◆ EXERCISE OBJECTIVE ◆
Copy out every line of the records where the string "HSEsol" occurs.

Entries taken from a collection

Within DFT-LDA, orthorhombic ordered Sn0.5Ge0.25Si0.25 (space group Pmm2) (remark: doubtful: it includes the strain energy of another functional's geometry) is found to have a formation energy of 0.11 eV per atom.
Within r2SCAN+D3(BJ), rhombohedral Ga2Zn2MgO6 (space group R3m) (remark: doubtful: it includes the strain energy of another functional's geometry) is found to have a formation energy of -2.05 eV per atom.
ZrNi5 (space group Cmmm) was studied in SCAN (remark: doubtful: it includes the strain energy of another functional's geometry), where its formation energy equals -0.22 eV per atom. Experimentally, ZrNi5 (F-43m) has a formation enthalpy of -210 kJ/mol, or -0.362 eV per atom.
Within mBEEF, hexagonal RuTi6Te2 (space group P-62m) is found to have a formation energy of -0.50 eV per atom.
{"formula": "GeLa2Ru", "sg": "#38", "xc": "PBE", "mass per unit volume [g cm⁻³]": 7.36, "E_compound − E_competing phases [meV atom⁻¹]": 66, "cohesive energy per atom [eV atom⁻¹]": 5.27, "DOS at the Fermi level [per eV per atom]": 0.64}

Calculations on a (100)-oriented orthorhombic CdHg3ZnTe5 surface [Imm2] (4.5 Å thick film) with r²SCAN yield a surface energy of 0.2 J/m2.
Calculations on a (11-20)-oriented rhombohedral Mg2Au4AgAl surface [R-3m] (6.8 Å thick film) with HSE (remark: doubtful: it includes the strain energy of another functional's geometry) yield a surface energy of 0.9 J/m2.
With r²SCAN, we obtain for a (110)-oriented orthorhombic SnGe2 surface [Imma] (9.9 Å thick hydrogen-passivated film) an electron affinity of 3.5 eV.
With HSEsol, we obtain for hexagonal Mg4IrRhSn2 [P-6m2] a density of states within about 0.4 eV of the Fermi level of 0.325 states/eV per atom.
Calculations on Sb on the Si site (site 1 of 2) in trigonal Ti2SiMoC4 [P3m1] (1 of 6 replaced) with LDA (remark: doubtful: it includes the strain energy of another functional's geometry) yield a substitution energy of 2.3 eV.
With r²SCAN, we obtain for the (100) surface of VTaC2 [C2/m] (19.4 Å film) a mean distance to the nearest neighbour of 2.088 Å, a distance between the film's outermost nuclei of 17.46 Å and a shortest distance between two atoms of 1.943 Å.
With TM, we obtain for a neutral I-on-Mg antisite defect (site 1 of 2) in rhombohedral Mg2AgO6I [R3] (40-atom cell, chemical potentials of the pure elements) (remark: doubtful: it includes the strain energy of another functional's geometry) a formation energy of 7.4 eV.
Calculations on tetragonal Zr3Se2 [I4/mmm] with PET-MAD-S 1.6 (machine-learned potential) yield a formation energy of -1.2 eV/atom.
Calculations on the (100) surface of AlHfNbO6 [P42nm] (4.7 Å film) with GGA-PBEsol yield an ionization energy of 7.6 eV.
Calculations on a neutral Zn-on-Pt antisite defect (site 2 of 5) in tetragonal Pt12AgZn3 [P4/mmm] (32-atom cell, chemical potentials of the pure elements) with r²SCAN yield a formation energy of -0.7 eV.
Calculations on inverse Heusler Mn2CoGe [F-43m] with GGA-PBEsol (remark: doubtful) yield a lattice constant a of 5.648 Å, a density of 8.899 g/cm³, a mean distance to the nearest neighbour of 2.446 Å and a mean distance from Mn to its 8 nearest neighbours of 2.446 Å. Experiment gives it a = 5.8 Å (polycrystal, powder XRD).
Calculations on Al on the Ge site in inverse Heusler Fe2CoGe (1 of 8 replaced) with MACE-MPA-0 (machine-learned potential) yield a substitution energy of -0.7 eV.
Calculations on tetragonal NbV4Mn5 [P4/mmm] with HSEsol yield a density of states within about 0.2 eV of the Fermi level of 0.186 states/eV per atom.
With GAM, we obtain for monoclinic CaIn2Te3S [C2] a hole mass (harmonic mean over directions) of 0.581 m_e.
Calculations on a (110)-oriented L21 ZrCo2Al surface (10.6 Å thick film) with EAM (force field) yield a surface energy of 1.7 J/m2.
Calculations on I on the Br site (site 3 of 4) in rhombohedral Sc7CBr12 [R3] (1 of 24 replaced) with MS1 (remark: doubtful: it includes the strain energy of another functional's geometry) yield a substitution energy of 0.7 eV.
With r²SCAN, we obtain for a neutral Fe-on-Al antisite defect in rhombohedral Y2Fe3Al [R-3m] (24-atom cell, chemical potentials of the pure elements) a formation energy of 0.7 eV.
Calculations on a neutral Cs vacancy (5-fold site) in Cs2TeOF4 [Cmcm] (32-atom cell) with GGA-PBEsol yield a calculated widest gap near the Fermi level of 5.074 eV and a calculated gap between filled and empty levels of 0.000 eV.
Calculations on triclinic MgMn2P2O8F2 [P-1] with WC yield a largest spin moment on one atom of 3.550 μB.
Calculations on a neutral Zr-site vacancy in monoclinic Hf2Zr2Co2In5 [P2/m] (calculated in a cell of 33 atoms) with r2SCAN+rVV10 yield a density of states within about 0.4 eV of the Fermi level of 0.548 states/eV per atom.
With PBEsol+SOC, we obtain for EuHg [Pm-3m] a density of states within about 0.2 eV of the Fermi level of 2.070 states/eV per atom, a largest spin moment on one atom of 6.518 μB and a largest orbital moment on one atom, in size of 0.347 μB.
With HSE12s, we obtain for the (100) surface of HfO2 [Pmn21] (5.1 Å film) a calculated band gap of 4.3 eV. Measurements on bulk HfO2 (phase not stated) find a band gap of 5.68 eV.
Calculations on rhombohedral CdInPS [R3m] with GGA-PBEsol yield a formation energy of -0.4 eV/atom.
With PBE0-1/3, we obtain for MgIn2Se2Te2 [C2] a bulk modulus of 27 GPa.
With r2SCAN+rVV10, we obtain for a (100)-oriented monoclinic Pd3InSn surface [C2/m] (19.4 Å thick film) a surface energy of 1.2 J/m2.
Calculations on a neutral Cu-site vacancy (site 3 of 4) in triclinic Mg3YCu8 [P1] (calculated in a cell of 36 atoms) with MS-B86bl yield a density of states within about 0.4 eV of the Fermi level of 0.450 states/eV per atom.
Calculations on orthorhombic Nb8RuAl3C4 [Imm2] with PET-OMat-S (machine-learned potential) yield a bulk modulus of 177 GPa.
With r²SCAN, we obtain for a sheet of TiTe5 [Cmcm] (2 layers) a density of states within about 0.2 eV of the Fermi level of 0.116 states/eV per atom.
Calculations on orthorhombic Hf2CrN3 [Immm] with N12 yield a density of states within about 0.2 eV of the Fermi level of 0.349 states/eV per atom, a spin polarisation near the Fermi level of -27.47 % and a largest spin moment on one atom of 2.164 μB.
With PBEsol+DMFT, we obtain for a (110)-oriented tetragonal Ni2AgCuIn8 surface [P422] (4.6 Å thick film) a largest lasting moment of a d shell in the paramagnet of 0.076 μB, a largest instantaneous moment of a d shell of 0.974 μB and a mass enhancement of the quasiparticles of 1.105.
With r2SCAN+D4, we obtain for the (100) surface of Ba3LaO4 [I4/mmm] (5.4 Å film) a density of states within about 0.2 eV of the Fermi level of 0.404 states/eV per atom.
Calculations on orthorhombic VHf2NbO8 [Cmm2] with GGA-PBEsol yield a lattice constant a of 6.676 Å, a lattice constant b of 6.717 Å and a lattice constant c of 6.210 Å.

◆ EXPECTED ANSWER ◆
With HSEsol, we obtain for hexagonal Mg4IrRhSn2 [P-6m2] a density of states within about 0.4 eV of the Fermi level of 0.325 states/eV per atom.
Calculations on tetragonal NbV4Mn5 [P4/mmm] with HSEsol yield a density of states within about 0.2 eV of the Fermi level of 0.186 states/eV per atom.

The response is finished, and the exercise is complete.